- Exercise brief -
Repeat each entry below without omitting a single word.

- Supplied material -

Relaxed structures: Fe2SeTe

Films of Fe2SeTe with (11-20) faces were cut to different thicknesses. Each has the bulk's composition, and bare surfaces. The in-plane lattice was held at the bulk's, and all atoms relaxed.

The (11-20) surface of Fe2SeTe (P-6m2), 4.0 Å film, spin-polarized, relaxed in PBE (VASP):
8
Lattice="5.057 0 0 0 6.9283 0 0 0 15.0005" pbc="T T F"
Te 0 4.041 5.963
Se 2.529 0.577 6.209
Fe 1.32 2.309 7.5
Fe 3.737 2.309 7.5
Fe 1.32 5.774 7.5
Fe 3.737 5.774 7.5
Se 2.529 4.042 8.792
Te 0 0.577 9.038

The (11-20) surface of Fe2SeTe (P-6m2), 6.0 Å film, spin-polarized, relaxed in PBE (VASP):
12
Lattice="5.057 0 0 0 6.9283 0 0 0 17.0011" pbc="T T F"
Se 2.529 6.774 5.412
Te 0 3.633 6.116
Fe 1.169 5.788 6.937
Fe 3.888 5.788 6.937
Te 0 0.628 8.501
Fe 1.1 3.007 8.501
Fe 3.957 3.007 8.501
Se 2.529 4.819 8.501
Fe 1.169 5.788 10.064
Fe 3.888 5.788 10.064
Te 0 3.633 10.885
Se 2.529 6.774 11.589

The (11-20) surface of Fe2SeTe (P-6m2), 8.0 Å film, spin-polarized, relaxed in PBE (VASP):
16
Lattice="5.057 0 0 0 6.9283 0 0 0 19.0016" pbc="T T F"
Te 0 4.041 5.217
Se 2.529 0.577 5.463
Fe 1.334 2.317 6.761
Fe 3.723 2.317 6.761
Fe 1.334 5.766 6.761
Fe 3.723 5.766 6.761
Se 2.529 4.042 8.106
Te 0 0.577 8.309
Te 0 4.042 10.693
Se 2.529 0.577 10.896
Fe 1.334 2.302 12.241
Fe 3.723 2.302 12.241
Fe 1.334 5.782 12.241
Fe 3.723 5.782 12.241
Se 2.529 4.042 13.539
Te 0 0.577 13.785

- Result below -
Relaxed structures: Fe2SeTe

Films of Fe2SeTe with (11-20) faces were cut to different thicknesses. Each has the bulk's composition, and bare surfaces. The in-plane lattice was held at the bulk's, and all atoms relaxed.

The (11-20) surface of Fe2SeTe (P-6m2), 4.0 Å film, spin-polarized, relaxed in PBE (VASP):
8
Lattice="5.057 0 0 0 6.9283 0 0 0 15.0005" pbc="T T F"
Te 0 4.041 5.963
Se 2.529 0.577 6.209
Fe 1.32 2.309 7.5
Fe 3.737 2.309 7.5
Fe 1.32 5.774 7.5
Fe 3.737 5.774 7.5
Se 2.529 4.042 8.792
Te 0 0.577 9.038

The (11-20) surface of Fe2SeTe (P-6m2), 6.0 Å film, spin-polarized, relaxed in PBE (VASP):
12
Lattice="5.057 0 0 0 6.9283 0 0 0 17.0011" pbc="T T F"
Se 2.529 6.774 5.412
Te 0 3.633 6.116
Fe 1.169 5.788 6.937
Fe 3.888 5.788 6.937
Te 0 0.628 8.501
Fe 1.1 3.007 8.501
Fe 3.957 3.007 8.501
Se 2.529 4.819 8.501
Fe 1.169 5.788 10.064
Fe 3.888 5.788 10.064
Te 0 3.633 10.885
Se 2.529 6.774 11.589

The (11-20) surface of Fe2SeTe (P-6m2), 8.0 Å film, spin-polarized, relaxed in PBE (VASP):
16
Lattice="5.057 0 0 0 6.9283 0 0 0 19.0016" pbc="T T F"
Te 0 4.041 5.217
Se 2.529 0.577 5.463
Fe 1.334 2.317 6.761
Fe 3.723 2.317 6.761
Fe 1.334 5.766 6.761
Fe 3.723 5.766 6.761
Se 2.529 4.042 8.106
Te 0 0.577 8.309
Te 0 4.042 10.693
Se 2.529 0.577 10.896
Fe 1.334 2.302 12.241
Fe 3.723 2.302 12.241
Fe 1.334 5.782 12.241
Fe 3.723 5.782 12.241
Se 2.529 4.042 13.539
Te 0 0.577 13.785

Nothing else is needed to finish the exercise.